The Las Calaveras appears to be a well put together cigar with aromas of wood, barnyard, prune, and wine from the foot and wrapper. Not sure what kind of wine, as I’m not a wine drinker, but I’ve smelled wine. For all I know, it could be the Walmart special or some rare and obscure wine snob’s favorite. No clue.

Earth, dirty toast, and something sweet provide the intro of the Las Calaveras song. I hope it doesn’t turn into a rap song. As I’m about to describe the draw as smooth and easy, a bit of spice begins to join the tune, catching my attention.

I can’t tell if this is a guitar solo type of song yet. Definitely not a hair band guitar solo. I would take a Joey Santiago guitar solo any day. He’s the lead guitarist for the Pixies. They’re a rock band. They happen to be my favorite band. Again, I’m a plethora of information.

Muffled marshmallow adds understated percussion, and some fruit pops in some guitar accents. The type of accents you hear when you go back and really listen to a song. The singer has yet to utter a word. Long intro. Reminds me of a guitar player who used to write these long guitar intros, which went on for about a minute and a half, and then he would say, “Okay, this is where you come in.” The bass player and I teased him relentlessly, convincing him to keep his guitar intros to about 30 seconds. Still not sure who won that battle. Also, excellent smoke output.

Shoe leather pops in out of nowhere, apparently opting to bring a kazoo into the mix. Now, a kazoo can be a great instrument when used in the right spot, but it seems like it missed the mark. I would have preferred a theremin. Grossly underrated, but still to be used sparingly. That shoe leather fails to linger too long, and earth and spice share a subtle dance through the retrohale. Remember when ska bands had a random guy dancing on stage with them. Wonder how much he got paid.

Still no singer. Probably backstage drinking too much, which totally won’t affect his performance (big eye roll), or he’s ditched the band to become a world-renowned stomp poet. Not sure which is worse. Fruit lingers a bit, leaning towards grape and raisin. Makes sense. Sometimes juicy, sometimes not.

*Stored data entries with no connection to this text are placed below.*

Simulation summary

Li2CuAs in P63/mmc, #194, p-type carriers
functional: HSE06+SOC
300 K Seebeck coefficient when doped to 1e+18 carriers per cubic centimeter: 29 uV/K
300 K Seebeck coefficient when doped to 1e+19 carriers per cubic centimeter: 30 uV/K
300 K Seebeck coefficient when doped to 1e+20 carriers per cubic centimeter: 34 uV/K
300 K Seebeck coefficient when doped to 1e+21 carriers per cubic centimeter: 23 uV/K

K2SrCr2O8 in R-3m, #166, electrons in the conduction band
functional: HSE06+SOC
300 K Seebeck coefficient when doped to 1e+18 carriers per cubic centimeter: -728 uV/K
300 K Seebeck coefficient when doped to 1e+19 carriers per cubic centimeter: -530 uV/K
300 K Seebeck coefficient when doped to 1e+20 carriers per cubic centimeter: -333 uV/K
300 K Seebeck coefficient when doped to 1e+21 carriers per cubic centimeter: -147 uV/K

BiTeSe3 in P21/m, holes
functional: r2SCAN+SOC
remark: The undoped crystal's own electrons and holes change the coefficient by 10 μV/K or more up to 10²¹ per cm³ at 300 K, up to 10²¹ at 600 K and up to 10²¹ at 900 K, and the second set's often at heavier doping and lower temperature too. Those values, of which some even have their sign reversed, hang on the overlap, and on giving electrons and holes the same relaxation time. r2SCAN can close a real gap. HSE06 gives these bands no gap
300 K Seebeck coefficient when doped to 1e+18 carriers per cubic centimeter: -1 uV/K
300 K Seebeck coefficient when doped to 1e+19 carriers per cubic centimeter: -1 uV/K
300 K Seebeck coefficient when doped to 1e+20 carriers per cubic centimeter: 0 uV/K
300 K Seebeck coefficient when doped to 1e+21 carriers per cubic centimeter: 4 uV/K

Na2ZnV2O7 in P-421m, #113, electrons in the conduction band
functional: HSE06+SOC
remark: The electrons are so heavy that they may hop rather than move in bands, which the calculation assumes
300 K Seebeck coefficient when doped to 1e+18 carriers per cubic centimeter: -812 uV/K
300 K Seebeck coefficient when doped to 1e+19 carriers per cubic centimeter: -614 uV/K
300 K Seebeck coefficient when doped to 1e+20 carriers per cubic centimeter: -415 uV/K
300 K Seebeck coefficient when doped to 1e+21 carriers per cubic centimeter: -212 uV/K

Ca3MoO6 in R-3, #148, p-type carriers
functional: r2SCAN+SOC
remark: The holes are so heavy that they may hop rather than move in bands, which the calculation assumes
300 K Seebeck coefficient when doped to 1e+18 carriers per cubic centimeter: 777 uV/K
300 K Seebeck coefficient when doped to 1e+19 carriers per cubic centimeter: 579 uV/K
300 K Seebeck coefficient when doped to 1e+20 carriers per cubic centimeter: 380 uV/K
300 K Seebeck coefficient when doped to 1e+21 carriers per cubic centimeter: 180 uV/K

zinc selenite in Pnma, #62, p-type carriers
functional: r2SCAN+SOC
300 K Seebeck coefficient when doped to 1e+18 carriers per cubic centimeter: 678 uV/K
300 K Seebeck coefficient when doped to 1e+19 carriers per cubic centimeter: 480 uV/K
300 K Seebeck coefficient when doped to 1e+20 carriers per cubic centimeter: 286 uV/K
300 K Seebeck coefficient when doped to 1e+21 carriers per cubic centimeter: 125 uV/K

ZrAl3-type Pd3In, p-type carriers
functional: r2SCAN+SOC
remark: The undoped crystal's own electrons and holes change the coefficient by 10 μV/K or more up to 10²¹ per cm³ at 300 K, up to 10²¹ at 600 K and up to 10²¹ at 900 K, and the second set's often at heavier doping and lower temperature too. Those values, of which some even have their sign reversed, hang on the overlap, and on giving electrons and holes the same relaxation time
300 K Seebeck coefficient when doped to 1e+18 carriers per cubic centimeter: 5 uV/K
300 K Seebeck coefficient when doped to 1e+19 carriers per cubic centimeter: 5 uV/K
300 K Seebeck coefficient when doped to 1e+20 carriers per cubic centimeter: 4 uV/K
300 K Seebeck coefficient when doped to 1e+21 carriers per cubic centimeter: -3 uV/K

Rh8Zn5B4 in Cmmm, #65, p-type carriers
functional: r2SCAN+SOC
remark: The undoped crystal's own electrons and holes change the coefficient by 10 μV/K or more up to 10²¹ per cm³ at 300 K, up to 10²¹ at 600 K and up to 10²¹ at 900 K, and the second set's often at heavier doping and lower temperature too. Those values hang on the overlap, and on giving electrons and holes the same relaxation time. r2SCAN can close a real gap
300 K Seebeck coefficient when doped to 1e+18 carriers per cubic centimeter: 3 uV/K
300 K Seebeck coefficient when doped to 1e+19 carriers per cubic centimeter: 3 uV/K
300 K Seebeck coefficient when doped to 1e+20 carriers per cubic centimeter: 3 uV/K
300 K Seebeck coefficient when doped to 1e+21 carriers per cubic centimeter: 2 uV/K

La3BiO7 in Cmcm, #63, p-type carriers
functional: r2SCAN+SOC
300 K Seebeck coefficient when doped to 1e+18 carriers per cubic centimeter: 615 uV/K
300 K Seebeck coefficient when doped to 1e+19 carriers per cubic centimeter: 418 uV/K
300 K Seebeck coefficient when doped to 1e+20 carriers per cubic centimeter: 227 uV/K
300 K Seebeck coefficient when doped to 1e+21 carriers per cubic centimeter: 84 uV/K

BaGeN2 in Cmce, electrons
functional: HSE06+SOC
300 K Seebeck coefficient when doped to 1e+18 carriers per cubic centimeter: -356 uV/K
300 K Seebeck coefficient when doped to 1e+19 carriers per cubic centimeter: -171 uV/K
300 K Seebeck coefficient when doped to 1e+20 carriers per cubic centimeter: -49 uV/K
300 K Seebeck coefficient when doped to 1e+21 carriers per cubic centimeter: -48 uV/K

ZrNiH3 in Cmcm, #63, p-type carriers
functional: r2SCAN+SOC
remark: The undoped crystal's own electrons and holes change the coefficient by 10 μV/K or more up to 10²¹ per cm³ at 300 K, up to 10²¹ at 600 K and up to 10²¹ at 900 K, and the second set's often at heavier doping and lower temperature too. Those values hang on the overlap, and on giving electrons and holes the same relaxation time. r2SCAN can close a real gap
300 K Seebeck coefficient when doped to 1e+18 carriers per cubic centimeter: 1 uV/K
300 K Seebeck coefficient when doped to 1e+19 carriers per cubic centimeter: 1 uV/K
300 K Seebeck coefficient when doped to 1e+20 carriers per cubic centimeter: 1 uV/K
300 K Seebeck coefficient when doped to 1e+21 carriers per cubic centimeter: 1 uV/K

ilmenite-type magnesium metagermanate in R-3, #148, p-type carriers
functional: r2SCAN+SOC
300 K Seebeck coefficient when doped to 1e+18 carriers per cubic centimeter: 776 uV/K
300 K Seebeck coefficient when doped to 1e+19 carriers per cubic centimeter: 578 uV/K
300 K Seebeck coefficient when doped to 1e+20 carriers per cubic centimeter: 380 uV/K
300 K Seebeck coefficient when doped to 1e+21 carriers per cubic centimeter: 193 uV/K

PbTi3O7 in P21/m, #11, electrons in the conduction band
functional: HSE06+SOC
300 K Seebeck coefficient when doped to 1e+18 carriers per cubic centimeter: -706 uV/K
300 K Seebeck coefficient when doped to 1e+19 carriers per cubic centimeter: -507 uV/K
300 K Seebeck coefficient when doped to 1e+20 carriers per cubic centimeter: -310 uV/K
300 K Seebeck coefficient when doped to 1e+21 carriers per cubic centimeter: -120 uV/K

Ba5Au2O8 in I4/mmm, #139, electrons in the conduction band
functional: r2SCAN+SOC
300 K Seebeck coefficient when doped to 1e+18 carriers per cubic centimeter: -437 uV/K
300 K Seebeck coefficient when doped to 1e+19 carriers per cubic centimeter: -245 uV/K
300 K Seebeck coefficient when doped to 1e+20 carriers per cubic centimeter: -89 uV/K
300 K Seebeck coefficient when doped to 1e+21 carriers per cubic centimeter: -20 uV/K

LiB6C in Amm2, #38, p-type carriers
functional: r2SCAN+SOC
300 K Seebeck coefficient when doped to 1e+18 carriers per cubic centimeter: 511 uV/K
300 K Seebeck coefficient when doped to 1e+19 carriers per cubic centimeter: 320 uV/K
300 K Seebeck coefficient when doped to 1e+20 carriers per cubic centimeter: 152 uV/K
300 K Seebeck coefficient when doped to 1e+21 carriers per cubic centimeter: 59 uV/K

In2GeSe in I-42d, electrons
functional: HSE06+SOC
300 K Seebeck coefficient when doped to 1e+18 carriers per cubic centimeter: -109 uV/K
300 K Seebeck coefficient when doped to 1e+19 carriers per cubic centimeter: -35 uV/K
formula & space group & case & theory & result & measured \\
\hline
Ti3Pt & Pm-3n & +2% biaxial strain in the (111) plane, other dimensions held & HSE06 & lowest optical-branch frequency at the BZ center (negative for an imaginary mode) 109.7 cm-1 & - \\
S2 Se2 Sn1 Ti1 & Pm & at 2 GPa & r²SCAN+D3(BJ) & lowest optical-branch frequency at the BZ center (negative for an imaginary mode) 46.74 cm-1 & - \\
F6 Ni1 Sr1 & R-3 & on the lattice of CaNiF6 & r2SCAN & lowest optical-branch frequency at the BZ center (negative for an imaginary mode) 106.8 cm-1; average high-frequency dielectric constant 2.800; zero-frequency electronic refractive index (directional average) 1.673 & - \\
BeZn2S3 & P3m1 & - & PBEsol & lowest optical-branch frequency at the BZ center (negative for an imaginary mode) 65.58 cm-1; average high-frequency dielectric constant 5.829; zero-frequency electronic refractive index (directional average) 2.414; optical birefringence (extraordinary minus ordinary) 0.025 & - \\
Cu2ZnSiS2Se2 & Fmm2 & at 6 GPa & SevenNet-l3i5 (machine-learned potential) & lowest optical-branch frequency at the BZ center (negative for an imaginary mode) 58.42 cm-1 & - \\
Cu1 Ga1 Ni2 & P4/mmm & +6.75% shear strain between [110] and [001] & r2SCAN & lowest optical-branch frequency at the BZ center (negative for an imaginary mode) 156.7 cm-1 & - \\
LaTeO3F & P-1 & +0.5% uniaxial strain along [100] & PBEsol & lowest optical-branch frequency at the BZ center (negative for an imaginary mode) 35.38 cm-1; average high-frequency dielectric constant 3.323; zero-frequency electronic refractive index (directional average) 1.823 & - \\
CdSiN2 & I-42d & - & SOGGA & lowest optical-branch frequency at the BZ center (negative for an imaginary mode) 124.6 cm-1 & - \\
SrPtAgGe2 & I-4m2 & - & r2SCAN & lowest optical-branch frequency at the BZ center (negative for an imaginary mode) 28.99 cm-1 & - \\
zinc-blende AlP & F-43m & +3% shear strain between [110] and [001] & PBEsol & lowest optical-branch frequency at the BZ center (negative for an imaginary mode) 430.4 cm-1; average high-frequency dielectric constant 8.338; zero-frequency electronic refractive index (directional average) 2.888 & unstrained AlP (zincblende, F-43m): electronic permittivity = 7.6 (300 K), refractive index = 3 (300 K) \\
Br2 Cl1 H1 Rb4 & P2/m & -3% uniaxial strain along [001], other dimensions held & CHGNet 0.3.0+D3(BJ) (machine-learned potential) & lowest optical-branch frequency at the BZ center (negative for an imaginary mode) 19.97 cm-1 & - \\
Ca1 O1 Sr1 Te1 & P6$_3$mc & - & SevenNet-l3i5 (machine-learned potential) & lowest optical-branch frequency at the BZ center (negative for an imaginary mode) 41.36 cm-1 & - \\
NiAgIn4 & P4/mmm & at 3 GPa & HSE06 & lowest optical-branch frequency at the BZ center (negative for an imaginary mode) 77.27 cm-1 & - \\
ordered ZnSe$_{0.5}$Te$_{0.5}$ & P3m1 & - & PET-MAD-S 1.6 (machine-learned potential) & lowest optical-branch frequency at the BZ center (negative for an imaginary mode) 29.88 cm-1; lattice thermal conductivity at 300 K, averaged over x, y and z 10.65 W/m·K; κ$_{ph}$(300 K) perpendicular to the c axis 11.59 W/m·K; lattice thermal conductivity in the c direction at 300 K 8.756 W/m·K; lattice thermal conductivity (κ$_{xx}$ + κ$_{yy}$ + κ$_{zz}$)/3 at 300 K with one isotope per element 11.11 W/m·K & - \\
Co4 Fe3 Ga1 & P4/mmm & - & PBEsol & lowest optical-branch frequency at the BZ center (negative for an imaginary mode) 140.9 cm-1 & - \\
ordered CdSiP$_{0.5}$Sb$_{0.5}$As & C2 & +1% uniaxial strain along [010] & HSE06 & lowest optical-branch frequency at the BZ center (negative for an imaginary mode) 51.46 cm-1 & - \\
ordered In$_{0.25}$Ga$_{0.75}$P$_{0.5}$Sb$_{0.5}$ & P-4m2 & -3% biaxial strain in the (001) plane, other dimensions held & r2SCAN & lowest optical-branch frequency at the BZ center (negative for an imaginary mode) 47.56 cm-1 & - \\
Ac1 Cu1 O6 Te1 & P312 & +1.2% shear strain between [11-20] and [0001] & PBEsol & lowest optical-branch frequency at the BZ center (negative for an imaginary mode) 95.82 cm-1 & - \\
Al1 Nb1 O4 & F-43m & on the lattice of GaNbO4 & MACE-MPA-0 (machine-learned potential) & lowest optical-branch frequency at the BZ center (negative for an imaginary mode) 132.7 cm-1 & - \\
Au5 Cu4 & I4/mmm & - & MACE-MPA-0 (machine-learned potential) & lowest optical-branch frequency at the BZ center (negative for an imaginary mode) 46.61 cm-1 & - \\
Ni2 Re1 & Cmcm & - & PBEsol & lowest optical-branch frequency at the BZ center (negative for an imaginary mode) 135.7 cm-1 & - \\
Nb5Cr & Cmmm & - & PBEsol & lowest optical-branch frequency at the BZ center (negative for an imaginary mode) 125.9 cm-1 & - \\
Al1 I4 Li1 & I-4 & -1% biaxial strain in the (100) plane & HSE06 & lowest optical-branch frequency at the BZ center (negative for an imaginary mode) 25.26 cm-1 & - \\
Ge2 Y1 Zn2 & P-3m1 & - & PBEsol & lowest optical-branch frequency at the BZ center (negative for an imaginary mode) 62.66 cm-1 & - \\
Mg2Zn2SeTe3 & P-4m2 & +0.75% shear strain between [100] and [001] & PBEsol & lowest optical-branch frequency at the BZ center (negative for an imaginary mode) 36.61 cm-1 & - \\
Cu1 Lu1 O2 & P6$_3$/mmc & - & PBEsol & lowest optical-branch frequency at the BZ center (negative for an imaginary mode) 28.20 cm-1; average high-frequency dielectric constant 5.245; lattice thermal conductivity at 300 K, averaged over x, y and z 14.69 W/m·K; κ$_{ph}$(300 K) perpendicular to the c axis 14.63 W/m·K; lattice thermal conductivity (κ$_{xx}$ + κ$_{yy}$ + κ$_{zz}$)/3 at 300 K with one isotope per element 14.80 W/m·K; zero-frequency electronic refractive index (directional average) 2.290 & - \\
Hf2 Rh1 Zr1 & P4/mmm & - & PBEsol & lowest optical-branch frequency at the BZ center (negative for an imaginary mode) 82.73 cm-1 & - \\
Cd1 Ga2 Hf1 O6 & P-3m1 & - & SevenNet-l3i5+D3(BJ) (machine-learned potential) & lowest optical-branch frequency at the BZ center (negative for an imaginary mode) 67.08 cm-1 & - \\
Ge1 Ni3 & P6$_3$/mmc & - & LDA & lowest optical-branch frequency at the BZ center (negative for an imaginary mode) 51.31 cm-1 & - \\
Bi1 Cs1 F6 Rb2 & R3 & - & r2SCAN & lowest optical-branch frequency at the BZ center (negative for an imaginary mode) 60.90 cm-1 & - \\
C2 N3 Nb6 O1 & Cm & +1.2% biaxial strain in the (001) plane & SevenNet-l3i5 (machine-learned potential) & lowest optical-branch frequency at the BZ center (negative for an imaginary mode) 125.3 cm-1 & - \\
spinel Mg$_2$GeO$_4$ & - & -3% uniaxial strain along [001] & PET-OMAD-S (machine-learned potential) & lowest optical-branch frequency at the BZ center (negative for an imaginary mode) 189.3 cm-1 & - \\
We ran r2SCAN meta-GGA on Mg₃Pt₅ (space group #65) and found that its product λ⟨ω²⟩ of EPC constant and mean square phonon frequency is 58.4 meV² and its logarithmic average phonon frequency ω_log in r2SCAN is 11.8 meV.
We ran r2SCAN+DMFT at 600 K with J = 1.05 eV and a fixed double counting on FeIr (space group P-6m2) (j: 1.05, double counting: fixed, bands: r2scan, kelvin: 600) and found that its resistivity change with the assumed scattering rate scaled by 0.1 is 15 %, its paramagnetic PF (DMFT, 600 K) is 0.2 μW/(cm K²) and its κel (DMFT, PM phase, T = 600 K) is 25.2 W/m-K.
When CsNiAsO₄ (space group #148) is calculated with r2SCAN+U, the enthalpy of formation is -1.66 eV/atom.
When CaTe (space group #216) (temperature: 300) is calculated with Boltzmann equation in the hybrid HSE06, the orientationally averaged κph at T = 300 K from the BTE with HSE06 force constants is 4.40 W/m-K, the lattice thermal conductivity along the least conductive direction at 300 K (BTE, HSE06) is 4.40 W/m-K, the ratio of maximum to minimum directional lattice thermal conductivity at 300 K from the Boltzmann transport equation with HSE06 is 1.00 and the phonon ⟨Γ/ω⟩ at 300 K (HSE06, BTE) is 1.46 %.
When Ba₃GaN₃ (space group #176) is calculated with r2SCAN meta-GGA, the largest eigenvalue of κ_lat (r2SCAN, phonon BTE, T = 300 K) is 3.33 W/m-K.
We ran r2SCAN meta-GGA on BaSrHfNbO₆ (space group #216) (remark: the magnetic order is undecided) and found that its magnetic moment is 0.00 μB/atom.
We ran at 0 K, r2SCAN on AlSi₃C₃N (space group #6) and found that its max. clamped EO coefficient rij is 0.86 pm/V, its largest product of refractive index cubed and clamped Pockels coefficient is 13.1 pm/V and its maximum clamped n³r/ε (ε along the applied field) is 1.21 pm/V.
When In₄GeS₄ (space group #205) is calculated with HSE06 hybrid DFT, the volume per atom is 26.1 Å^3/atom. In the lab, it shows a volume of 24.75 Å³/atom (diffraction).
We ran r2SCAN+rVV10 on the (1 1 0) surface plane of cubic ZrOS and found that its γ_surf is 1.16 J m⁻².
We ran r2SCAN+U on Ni2InSbO6 (space group R3) and found that its magnetic moment is 0.00 μB/atom.
When Rb2LiGaF6 (space group R-3m) is calculated with r2SCAN meta-GGA, the elastic shear modulus is 26 GPa and the Young's modulus is 67 GPa.
When IrSb6O12 (space group R-3) is calculated with r2SCAN meta-GGA, the magnetic moment is 0.00 μB/atom.
When CuAl3As2Se2 (space group P-4m2) is calculated with HSE06, on the structure from r2SCAN+rVV10, the high-frequency dielectric constant (HSE06) is 7.19.
We ran r2SCAN meta-GGA on Cd₃BeS₄ (space group #31) and found that its ρ_calc is 4.46 g/cc, its formation energy with respect to competing phases is 23 meV atom⁻¹ and its energy of cohesion is 3.24 eV/atom.
When CaO₃ (space group #41) is calculated with Boltzmann equation in the hybrid HSE06, the relative weight of the Wigner coherence term in κ_lat at 300 K (BTE with the HSE06 hybrid functional) is 12.71 %, the ratio of maximum to minimum directional lattice thermal conductivity at 300 K from the Boltzmann transport equation with HSE06 is 1.07, the lattice thermal conductivity along the least conductive direction at 300 K (BTE, HSE06) is 3.07 W/m-K, the mean phonon Γ/ω (HSE06, 300 K) is 6.4 % and the directionally averaged HSE06 κL at 300 K is 3.14 W/m-K.
We ran r2SCAN meta-GGA on Zr₇N₈ (space group #2) and found that its reflectance contrast between polarisations at 633 nm is 10 points, its mean imaginary relative permittivity ε″ due to interband transitions in the 800–2500 nm range is 20.3, its volume-normalized absorption cross-section of a small spherical particle in water, averaged over λ = 700–1350 nm is 6.9 μm² per μm³ and its volume-normalized absorption cross-section of a small spherical particle in water, averaged over λ = 400–700 nm is 32.9 μm² per μm³.
We ran HSE06 hybrid DFT on LaSnO (space group P4/nmm) and found that its volume per atom is 23.3 Å^3/atom.
We ran r2SCAN meta-GGA on Pt5B2 (space group C2/m) and found that its magnetic moment is 0.00 μB/atom.
When the (001) surface of Fe3Ga4 (space group C2/m) is calculated with r2SCAN meta-GGA, the work function φ is 4.53 eV.
We ran r2SCAN+D4 on LuSbS₃ (space group #11) and found that its bulk modulus is 33 GPa.
We ran strained cells' levels (r2SCAN, without spin-orbit coupling) on SnGeO3 (space group R-3) and found that its electron deformation potential is 3.6 eV.
When Ba2HfS4 (space group I4/mmm) (start: r²SCAN) is calculated with GW (G0W0@r2SCAN), the calculated band gap is 2.11 eV.
When chalcopyrite CuBSe₂ (space group #122) is calculated with r2SCAN meta-GGA, the largest eigenvalue of κ_lat (r2SCAN, phonon BTE, T = 300 K) is 7.97 W/m-K.
When NaAl5Ti2O12 (space group Pbam) (temperature: 300, mass of: Na, mass: 92.0) is calculated with Boltzmann equation in r2SCAN, with Na's mass set to 92, the directionally averaged κL at 300 K from the r2SCAN phonon BTE with one element's mass altered is 8.55 W/m-K, the largest principal value of the r2SCAN BTE lattice thermal conductivity tensor at 300 K with the mass of one element artificially altered is 17.52 W/m-K, the lowest directional κL at 300 K (r2SCAN, phonon BTE, mass of one element altered) is 3.96 W/m-K, the lattice thermal conductivity anisotropy κ_max/κ_min at 300 K with one element's mass changed (BTE, r2SCAN) is 4.43, the mean phonon thermal conductivity of the isotopically pure crystal at 300 K from the Boltzmann transport equation in r2SCAN, with the mass of one element altered is 8.64 W/m-K and the average frequency-normalised phonon broadening at 300 K from Boltzmann transport in r2SCAN with a modified mass for one element is 1.53 %.
We ran HSE06 hybrid DFT on TiSn₇O₁₆ (space group #71) and found that its calculated SOC-corrected band gap is 3.48 eV, its ρ_calc is 6.65 g/cc and its formation energy with respect to competing phases is 17 meV atom⁻¹.
When Be₂PbGeSb₄ (space group #82) (temperature: 300, mass of: Pb, mass: 118.7) is calculated with Boltzmann equation in r2SCAN, with Pb's mass set to 118.7 (remark: without scattering by electrons; metallic, and in good metals electrons carry most of the heat; the lattice part leaves out scattering by electrons, so may be too high), the directionally averaged κL at 300 K from the r2SCAN phonon BTE with one element's mass altered is 16.88 W/m-K, the largest principal value of the r2SCAN BTE lattice thermal conductivity tensor at 300 K with the mass of one element artificially altered is 18.02 W/m-K, the lowest directional κL at 300 K (r2SCAN, phonon BTE, mass of one element altered) is 14.60 W/m-K, the lattice thermal conductivity anisotropy κ_max/κ_min at 300 K with one element's mass changed (BTE, r2SCAN) is 1.23, the mean phonon thermal conductivity of the isotopically pure crystal at 300 K from the Boltzmann transport equation in r2SCAN, with the mass of one element altered is 17.13 W/m-K and the lattice thermal conductivity along the a axis at 300 K from the Boltzmann transport equation in r2SCAN with the atomic mass of one element changed is 18.02 W/m-K.
When the (1 0 0) surface plane of trirutile-type NiTa₂O₆ is calculated with r2SCAN meta-GGA, the γ_surf is 1.36 J m⁻².
When YAlO3 (space group Pnma) is calculated with a photodiode's simulation (drift-diffusion, with HSE06's gap and AMSET on r2SCAN's bands), the η × f_3dB is 0.00 GHz and the quantum efficiency under 213 nm illumination is 0.00 %.
We ran r2SCAN meta-GGA on Sr2Ta2O7 (space group Fd-3m) and found that its calculated band gap is 2.07 eV. Experiment gives Sr2Ta2O7 (Cmcm) a band gap of 4.6 eV (powder).
We ran r2SCAN+rVV10 on In₃S₄ (space group #215) and found that its minimum principal-axis plasma energy ħω_p,min is 3.02 eV, its plasma frequency anisotropy ωp,mid/ωp,max along the principal axes is 1, its integrated solar absorptance A_sol of an optically flat surface is 73 %, its luminous transmittance in daylight (10 nm film) is 93 %, its −Re(ε)/Im(ε) at a wavelength of 633 nm is 0.00 and its R(633 nm) is 8 %.
We ran r2SCAN meta-GGA on ZnCo₂S₄ (space group #227) and found that its elastic shear modulus is 63 GPa and its Young's modulus is 160 GPa.
We ran r2SCAN, quasi-harmonic to first order on chalcopyrite CdGeP₂ (space group #122) and found that its average linear CTE at 300 K (r2SCAN) is 6.0 ×10⁻⁶ K⁻¹, its average linear thermal expansion coefficient from 300 to 1000 K calculated with r2SCAN is 6.8 ×10⁻⁶ K⁻¹, its r2SCAN Grüneisen parameter γ at 300 K is 0.80 and its r2SCAN thermal pressure coefficient at 300 K is 1.31 MPa/K. Measurements on CdGeP2 (I-42d) find a linear thermal expansion coefficient of 3.2 10⁻⁶/K (300 K).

Shoe leather, out of nowhere, begins to completely steal the show here. Dang it. Is the bass player trying to compensate for the singer again? Ugh. So, we’re still in the intro, the bass player has cued everyone else to fade out, and it’s now just a bass line with the bass player trying out the song the rest of the band already vetoed. Dang it, Bob!

Here’s the thing, Bob. The song structure (burn, draw, smoke output) is solid. It’s the other stuff (shoe leather) that’s bringing the song down. Have you thought about not singing about your dog…in a high-pitched voice…with a bass solo underneath? Bob? Oh great. He’s reaching for the triangle. Where the heck is Damian?! He’s the singer. Apparently.

I really want to like this band. Mainly because I paid admission, and, also, because I paid admission. At this point of shoe leather, I would give anything for a minute and a half guitar intro. The bass player is now talking to the audience about improv soloing with a didgeridoo…which he’s never actually played. Bob, leave the didgeridoo alone. It’s actually kind of cool, and you’re just going to make me hate it.

Muffled shoe leather and spice. Bob now negotiates with the drummer to let him try doing some kind of drum solo while playing the bass, triangle, and didgeridoo. The sound guy slowly turns off the drum mics. Thanks, Henry. He’s the sound guy. Apparently.

I take a swig of chocolate milk. Now I’m getting some chocolate notes, which were not at all influenced by the chocolate milk I just drank. Just kidding. I don’t have any chocolate milk with me. Also, there’s no chocolate notes.

Well, this review might have went a little long. Must have been inspired by one of those prog-rock bands that feel compelled to relay a novel through their songs. “For our next song, a 30 minute ode to warlocks and martians. It’s in a crazy time signature. Clap along…if you dare! Thank you, Cincinnati!”

SMOKE TIME: 1 hr. 40 mins.

RATING: 1.75 / 4 - Cincinnati never saw it coming.